Manhattan Beach About Town

SB lawmakers try to save

federal conservation fund

A federal program responsible for more than $2 billion of investments in conservation and recreation projects in California —  including the Strand bike path, locally — is up for reauthorization at the end of September. Two South Bay Congressional representatives, Nanette Diaz Barragan and Ted Lieu, are among the co-sponsors of a bill, HR 502, intended to save the program.

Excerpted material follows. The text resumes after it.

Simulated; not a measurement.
{"formula": "Zr4Al2S", "space_group": "C2/m", "property": "optical response and colour of a metal", "method": {"name": "r²SCAN", "program": "dft", "known_error": "In our tests on 21 metals, its reflectance near 633 nm missed the measured one by 4 percentage points in the median, but by 19 to 28 in copper, TiN and AuAl₂, and in an earlier test by 38 in VN."}, "notes": ["The spectrum is that of independent particles, without local fields or spin–orbit coupling. The free electrons' damping isn't calculated, but taken as 0.1 eV. The transitions between bands are smeared by 0.1 eV, and their lifetimes, which would smooth peaks and dips, are left out.", "A reflectance is a flat surface's at normal incidence, and the colour is that of its mirror reflection in daylight. They and ε are means over polarisations. The film is free-standing and has that mean ε, and the sunlight is AM1.5G. The sphere is far smaller than the wavelength, and a value for a range is a mean over photon energy.", "The lowest plasmon is taken as the first energy at which ε₁ rises through zero with an ε₂ under 2, or under 5 if that zero is sharp. The strongest peak of energy loss can lie far higher. Over 8 eV ε₁ often grazes zero, so the plasmon can be many eV wide, and another zero could have counted. Its energy hasn't been tested against measurement."], "values": {"unscreened_plasma_energy_of_free_electrons_eV": 3.47, "least_unscreened_plasma_energy_over_polarisations_eV": 2.84, "polarisation_of_plasmon_and_onset": "in the direction in which the crystal conducts best", "lowest_plasmon_eV": 16.78, "interband_onset_eV": null, "reflectance_percent": {"450 nm": 47, "550 nm": 49, "633 nm": 51, "650 nm": 51}, "permittivity_at_633_nm": {"ε1": 2.3, "ε2": 19}, "interband_ε2": {"0.5 eV": 36, "0.75 eV": 34, "1 eV": 28, "1.25 eV": 23, "1.5 eV": 21, "2 eV": 18, "3 eV": 13, "5 eV": 8.0}, "colour_CIELAB": {"L*": 75, "a*": 1, "b*": 2, "C*": 2}, "sunlight_absorbed_by_an_opaque_piece_percent": 47, "daylight_through_a_10_nm_film_percent": 26, "width_of_hyperbolic_range_eV": 0.0, "absorption_of_a_small_sphere_in_water_um2_per_um3": {"400 to 700 nm": 16, "700 to 1350 nm": 6.0}, "mean_interband_ε2_from_800_to_2500_nm": 27}, "structure": {"cell": {"a": 11.359, "b": 3.685, "c": 8.109, "beta": 124.29}, "sites": [["Zr", "4i", 0.102, 0, 0.3718], ["Zr", "4i", 0.3322, 0, 0.936], ["Al", "4i", 0.3783, 0, 0.3344], ["S", "2a", 0, 0, 0]], "relaxed_in": "r²SCAN", "starting_structure": "a calculated one from the Alexandria database"}, "ground_state": {"method": "r²SCAN", "program": "dft", "energy_above_hull_meV_per_atom": 41, "magnetic_order": "none"}, "notes_on_the_results": {"notes": ["The free electrons' plasma energy is 3.47 eV (4.4 along b, 2.9 nearly perpendicular to the ab plane and 2.8 at 4° from a). The plasmon is given for light polarised in the direction in which the crystal conducts best. That polarisation's ε₁ first rises through zero at 1.40 eV, but with an ε₂ of 18 that is too damped to count as a plasmon. The lowest zero that is sharp, or has little loss, is the plasmon at 16.78 eV.", "For light polarised in the direction in which the crystal conducts best, the ε₂ of the transitions between bands is already over 1 at 0.3 eV, the lowest energy that is looked at, so no onset is given. A clear window, in which it stays under 1 just above the plasmon, is looked for only where the plasmon lies under 5 eV.", "At 633 nm, depending on the polarisation, the reflectance runs from 48 to 54%, a contrast of 6 points.", "The absorption of a small sphere of it in water has no strong, clear peak between 0.5 and 5 eV, but rises to 52 μm² per μm³ by 5 eV. The sphere's plasmon needs ε₁ near −3.5 and a small ε₂.", "From 3.58 eV to 6.06 eV, ε₁ is negative for one polarisation and positive for another, and that is the widest of several such stretches. But to count as hyperbolic it has to be larger in size than ε₂ in both, and no such range is 0.05 eV wide. Within that stretch it comes nearest at 5.84 eV, where ε is −1.4 + 8.2i at 52° from a and 2.6 + 9.2i along b."]}, "run_times": {"this_property": ["r²SCAN single point with independent-particle optics (7 atoms, 450 k-points, 61 empty bands, k·p interpolation between the k-points): 37 min on 4 vCPUs (AMD EPYC)."]}}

The Land and Water Conservation Fund, created by Congress in 1964, helped set aside national parks and forests, wildlife refuges, rivers and lakes, and community parks. Locally, the program is responsible for developing the 19 miles of bike path that runs along the beach from Santa Monica to Torrance, as well as funding improvements to Polliwog Park in Manhattan Beach and the Pier Avenue Community Center in Hermosa Beach.

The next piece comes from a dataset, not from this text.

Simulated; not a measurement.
{"material": "amorphous Sn₆₉In₂₄Al₇ oxide", "nominal_atomic_percent": {"Al": 2.46, "In": 8.44, "O": 64.85, "Sn": 24.25}, "how_its_cells_were_made": "The learned potential PET-MAD-S 1.6 cooled 6 melts of about 100 atoms (starting temperature 3500 to 4100 K) at 78 to 240 K/ps, with its pressure corrected to DFT's, to 45% of their starting temperature, and then to 300 K in a few ps. VASP, in r²SCAN+rVV10 without spin, then relaxed each glass's atoms and volume at 0 K. Springs kept the hot anions from pairing. So fast a quench leaves more disorder than a real glass has, and the composition may really crystallise or unmix.", "cell": "Number 5 of 6. One cell's values scatter about the glass's.", "atoms_in_the_cell": {"Al": 2, "In": 8, "O": 65, "Sn": 25}, "structure": {"method": "A learned potential's quench, last relaxed in r²SCAN+rVV10 by our DFT code.", "cubic_cell_side_angstrom": 10.871, "positions_angstrom": {"Al": [[8.31, 5.86, 5.39], [4.4, 1.65, 8.98]], "In": [[9.38, 8.8, 7.19], [7.7, 7.12, 2.72], [1.98, 9.37, 5.41], [3.2, 6.39, 4.21], [2.93, 5.44, 0.41], [8.97, 5.91, 10.68], [8.19, 9.33, 10.43], [1.1, 2.63, 0.67]], "O": [[7.76, 9.02, 4.15], [5.13, 10.75, 5.91], [4.78, 8.4, 0.04], [7.24, 2.08, 1.34], [4.95, 3.22, 9.57], [6.75, 8.57, 9.04], [5.22, 0.09, 9.08], [4.07, 2.29, 7.36], [1.02, 6.22, 4.07], [3.97, 5.01, 5.87], [2.69, 0.1, 4.27], [8.52, 4.29, 6.12], [9.69, 3.18, 8.42], [10.06, 3.23, 4.08], [0.38, 4.78, 6.51], [9.53, 8.23, 2.57], [10.46, 10.6, 7.89], [7.86, 10.2, 7.1], [7.68, 3.14, 10.0], [2.29, 0.07, 6.88], [6.73, 6.1, 4.7], [10.67, 5.78, 9.54], [9.96, 2.95, 1.22], [7.5, 2.08, 7.02], [4.8, 6.23, 8.48], [8.59, 10.61, 1.17], [0.49, 8.37, 0.73], [5.46, 10.55, 2.92], [10.85, 8.73, 5.64], [2.92, 0.99, 9.72], [6.13, 4.25, 6.97], [4.7, 2.26, 4.34], [10.46, 5.73, 1.45], [4.35, 4.85, 3.34], [7.6, 7.44, 0.46], [2.27, 1.61, 2.01], [7.92, 0.89, 3.91], [7.49, 5.64, 9.19], [2.5, 5.1, 8.01], [2.52, 7.35, 5.98], [0.05, 1.3, 10.27], [9.95, 1.54, 5.99], [5.93, 8.23, 6.19], [1.86, 3.89, 10.13], [6.99, 3.32, 3.92], [2.25, 2.73, 4.83], [8.21, 0.46, 9.58], [2.78, 6.9, 2.01], [4.88, 2.71, 1.72], [0.96, 7.45, 7.81], [3.95, 8.88, 8.19], [9.11, 5.87, 3.82], [9.56, 8.3, 9.27], [9.26, 6.84, 6.47], [2.05, 4.2, 1.9], [2.5, 7.06, 9.98], [1.63, 9.63, 9.45], [10.69, 0.36, 2.97], [3.05, 9.96, 1.17], [1.37, 8.88, 3.32], [7.78, 4.9, 1.45], [5.81, 7.83, 2.74], [1.21, 2.46, 7.61], [5.15, 5.45, 0.3], [3.84, 8.49, 4.06]], "Sn": [[6.16, 1.52, 2.94], [8.94, 0.96, 7.78], [5.87, 9.65, 7.55], [8.87, 1.6, 0.19], [5.77, 9.21, 4.47], [8.37, 2.46, 5.12], [3.02, 7.1, 7.97], [0.59, 7.83, 9.75], [4.11, 8.45, 1.98], [0.48, 7.34, 2.4], [7.82, 3.93, 8.07], [9.46, 4.37, 2.54], [1.22, 0.6, 8.61], [0.66, 4.24, 8.55], [6.01, 6.94, 9.97], [0.39, 6.75, 5.94], [5.63, 4.49, 4.9], [9.06, 10.13, 3.1], [4.32, 4.32, 7.8], [0.5, 2.94, 5.69], [3.57, 9.81, 9.98], [3.29, 3.11, 3.0], [3.57, 1.19, 5.72], [1.67, 10.68, 2.55], [6.2, 3.68, 0.44]]}}, "density": {"method": "The volume that VASP's r²SCAN+rVV10 gave after the learned potential's quench.", "known_error": "It was 4% from the measured density (root mean square) in 45 oxide glasses and dense films.", "g_per_cm3": 6.44}, "thermal_conductivity": {"method": "Calculated by the harmonic theory of Allen and Feldman, in r²SCAN+rVV10 without spin, by our plane-wave PAW DFT code. That relaxed the cell's atoms again at its volume, to 0.003 eV/Å, and found its force constants by perturbation theory, at 500 eV and Γ. They were interpolated to 4×4×4 wavevectors, with the long-ranged forces of the Born charges. A mode's diffusivity sums its couplings to the others by the heat flux, and we gave that sum's delta function a Gaussian's standard deviation of 1.1 meV, which is four spacings of the lower half of the modes. The modes have Bose–Einstein statistics, and the structure is frozen at every temperature. Anharmonicity, the long free paths of sound waves, any electrons' heat and a film's interfaces are left out.", "known_error": "It usually reads low, and it failed its check on films. For about 55 bulk oxide glasses at room temperature, it gave a median 0.8 of the measured value, and 0.65 to 1.1 for eight in ten. About a quarter of those were measured as diffusivities, which we multiplied by our own heat capacities. For 19 oxide and nitride films the median was 0.8 too, but that range was 0.5 to 1.6, and it predicted the changes between one laboratory's films no better than assuming none. In–Zn and In–Ga–Zn oxides read 0.45 to 0.75, and no oxide of Hf or Zr could be checked. Other temperatures are nearly unchecked, and the cold values can be much lower still, as Si₃N₄'s was at 100 K.", "at_300_k_w_per_m_k": 0.778, "along_x_y_and_z_at_300_k_w_per_m_k": [0.77, 0.773, 0.793], "by_temperature_w_per_m_k": {"100 K": 0.423, "150 K": 0.563, "200 K": 0.661, "250 K": 0.73, "300 K": 0.778, "400 K": 0.838, "500 K": 0.87, "600 K": 0.89}}, "dielectric_response": {"method": "Perturbation theory in r²SCAN+rVV10 by our DFT code, on a shifted 2×2×2 mesh, with the ions' part from the harmonic modes at Γ. One soft mode can dominate that part in a cell.", "known_error": "These weren't themselves checked against measurements. In 356 oxide cells both constants were a median 2% above those of a method in VASP, whose static constant erred by about 25% against measured oxides. That one was 1.6 to 1.8 times too high for five of nine films with much La or Zr, and only 0.4 to 0.6 of the four highest measured constants, those of Nb₂O₅, SrTa₂O₆, LaLuO₃ and a bismuth borate.", "electronic_dielectric_constant": 4.24, "static_dielectric_constant": 13.5, "mean_born_charges_e": {"Al": 2.73, "In": 3.33, "O": -2.07, "Sn": 4.1}}, "notes_on_the_results": {"remarks": ["1 of the 6 melts showed Bragg peaks at first, and ended amorphous only when cooled again, faster."]}, "run_times": ["r²SCAN+rVV10 relaxation, perturbation theory with a field and Allen–Feldman sums in our DFT code (100 atoms): 787 s on 16 vCPUs (AMD EPYC)."]}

“South Bay communities would not look and feel the same without the Land and Water Conservation Fund,” said Diaz Barragan, who serves on the

House Natural Resource Committee. “Congress made these investments more than 50 years ago to ensure future generations had access to outdoor spaces, from local bike paths to some of the nation’s most spectacular national parks. We need to continue that investment and reauthorize this critical program.”

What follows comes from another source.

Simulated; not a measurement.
{"formula": "Pd2CuAgAu4", "space_group": "P4/mmm", "property": "optical response and colour of a metal", "method": {"name": "r²SCAN", "program": "dft", "known_error": "In our tests on 21 metals, its reflectance near 633 nm missed the measured one by 4 percentage points in the median, but by 19 to 28 in copper, TiN and AuAl₂, and in an earlier test by 38 in VN."}, "notes": ["The spectrum is that of independent particles, without local fields or spin–orbit coupling. The free electrons' damping isn't calculated, but taken as 0.1 eV. The transitions between bands are smeared by 0.1 eV, and their lifetimes, which would smooth peaks and dips, are left out.", "A reflectance is a flat surface's at normal incidence, and the colour is that of its mirror reflection in daylight. They and ε are means over polarisations. The film is free-standing and has that mean ε, and the sunlight is AM1.5G. The sphere is far smaller than the wavelength, and a value for a range is a mean over photon energy.", "r²SCAN puts the filled d bands of Au too high, so any transitions from them begin too low, in a true metal by some tenths of an eV.", "The lowest plasmon is taken as the first energy at which ε₁ rises through zero with an ε₂ under 2, or under 5 if that zero is sharp."], "values": {"unscreened_plasma_energy_of_free_electrons_eV": 7.08, "least_unscreened_plasma_energy_over_polarisations_eV": 6.66, "polarisation_of_plasmon_and_onset": "none, as they are those of the mean ε", "lowest_plasmon_eV": null, "interband_onset_eV": null, "reflectance_percent": {"450 nm": 50, "550 nm": 55, "633 nm": 60, "650 nm": 60}, "permittivity_at_633_nm": {"ε1": -6.9, "ε2": 13}, "interband_ε2": {"0.5 eV": 36, "0.75 eV": 11, "1 eV": 7.3, "1.25 eV": 12, "1.5 eV": 14, "2 eV": 13, "3 eV": 10, "5 eV": 4.7}, "plasmonic_quality_−ε1/ε2_at_633_nm": 0.51, "colour_CIELAB": {"L*": 79, "a*": 1, "b*": 5, "C*": 6}, "sunlight_absorbed_by_an_opaque_piece_percent": 32, "daylight_through_a_10_nm_film_percent": 33, "width_of_hyperbolic_range_eV": 0.0, "absorption_of_a_small_sphere_in_water_um2_per_um3": {"400 to 700 nm": 23, "700 to 1350 nm": 5.7}, "mean_interband_ε2_from_800_to_2500_nm": 13}, "structure": {"cell": {"a": 4.073, "c": 7.757}, "sites": [["Pd", "1a", 0, 0, 0], ["Pd", "1d", 0.5, 0.5, 0.5], ["Cu", "1b", 0, 0, 0.5], ["Ag", "1c", 0.5, 0.5, 0], ["Au", "4i", 0, 0.5, 0.2593]], "relaxed_in": "r²SCAN", "starting_structure": "a calculated one from the Alexandria database"}, "ground_state": {"method": "r²SCAN", "program": "dft", "energy_above_hull_meV_per_atom": 14, "magnetic_order": "none"}, "notes_on_the_results": {"notes": ["The free electrons' plasma energy is 7.08 eV (7.3 across c and 6.7 along c). The mean ε₁ first rises through zero at 6.09 eV, but with an ε₂ of 4.1 that is too damped to count as a plasmon. With such a loss a zero counts only if its width is under a fifth of its energy, and this one's width is more than that energy. The mean ε has no plasmon up to 24 eV.", "Up to 8 eV, the mean ε₂ of the transitions between bands has a local peak of 14 at 1.5 eV. It is already over 1 at 0.3 eV, the lowest energy that is looked at, so no onset is given.", "At 633 nm, depending on the polarisation, it reflects 61% across c and 57% along c, a contrast of 5 points by the unrounded values.", "The absorption of a small sphere of it in water has no strong, clear peak between 0.5 and 5 eV, but rises to 88 μm² per μm³ by 5 eV. The sphere's plasmon needs ε₁ near −3.5 and a small ε₂.", "From 5.48 eV to 6.20 eV, ε₁ is negative for one polarisation and positive for another. But to count as hyperbolic it has to be larger in size than ε₂ in both, and no such range is 0.05 eV wide. Within that stretch it comes nearest at 5.74 eV, where ε is −0.14 + 4.3i across c and 0.14 + 4.3i along c.", "The remaining notes are on the crystal's structure and ground state.", "The crystal's relaxation began in space group P2/m with 8 atoms in the primitive cell, and ended within 0.03 Å of the higher symmetry of space group P4/mmm."]}, "run_times": {"this_property": ["r²SCAN single point with independent-particle optics (8 atoms, 448 k-points, 224-point k-mesh for the optics, 126 bands, k·p interpolation between the k-points): 2.3 min on 4 vCPUs (AMD EPYC)."]}}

The program was established and funded by using revenues from offshore oil and gas. Every year, $900 million in royalties paid by energy companies drilling for oil and gas on the Outer Continental Shelf are put into this fund.

“Our beaches and coastline need Congress to approve permanent reauthorization of the Land and Water Conservation Fund,” said Craig Cadwallader, the president of the South Bay chapter of the Surfrider Foundation. “This program has been critical in funding some of California’s most well-known projects, and we must be able to rely on it for future generations.”

The LWCF will expire on Sept. 30, unless Congress approves its reauthorization.

“Failure to reauthorize the LWCF would put hundreds of projects at risk, including in Southern California’s Santa Monica Mountains National Recreation Area,” said Barragan. “At a time when our public lands are facing an all-out assault from special interests —  including those seeking to open them up to oil and gas drilling — we cannot allow funding for this historically bipartisan program to lapse.”

 

Coffee with a cop

MBPD celebrates National Coffee with a Cop Day on Oct. 3 by inviting citizens to come to talk with detectives and other officers at the McDonald’s at 1203 Artesia Blvd. from 7:30 a.m. to 10 a.m.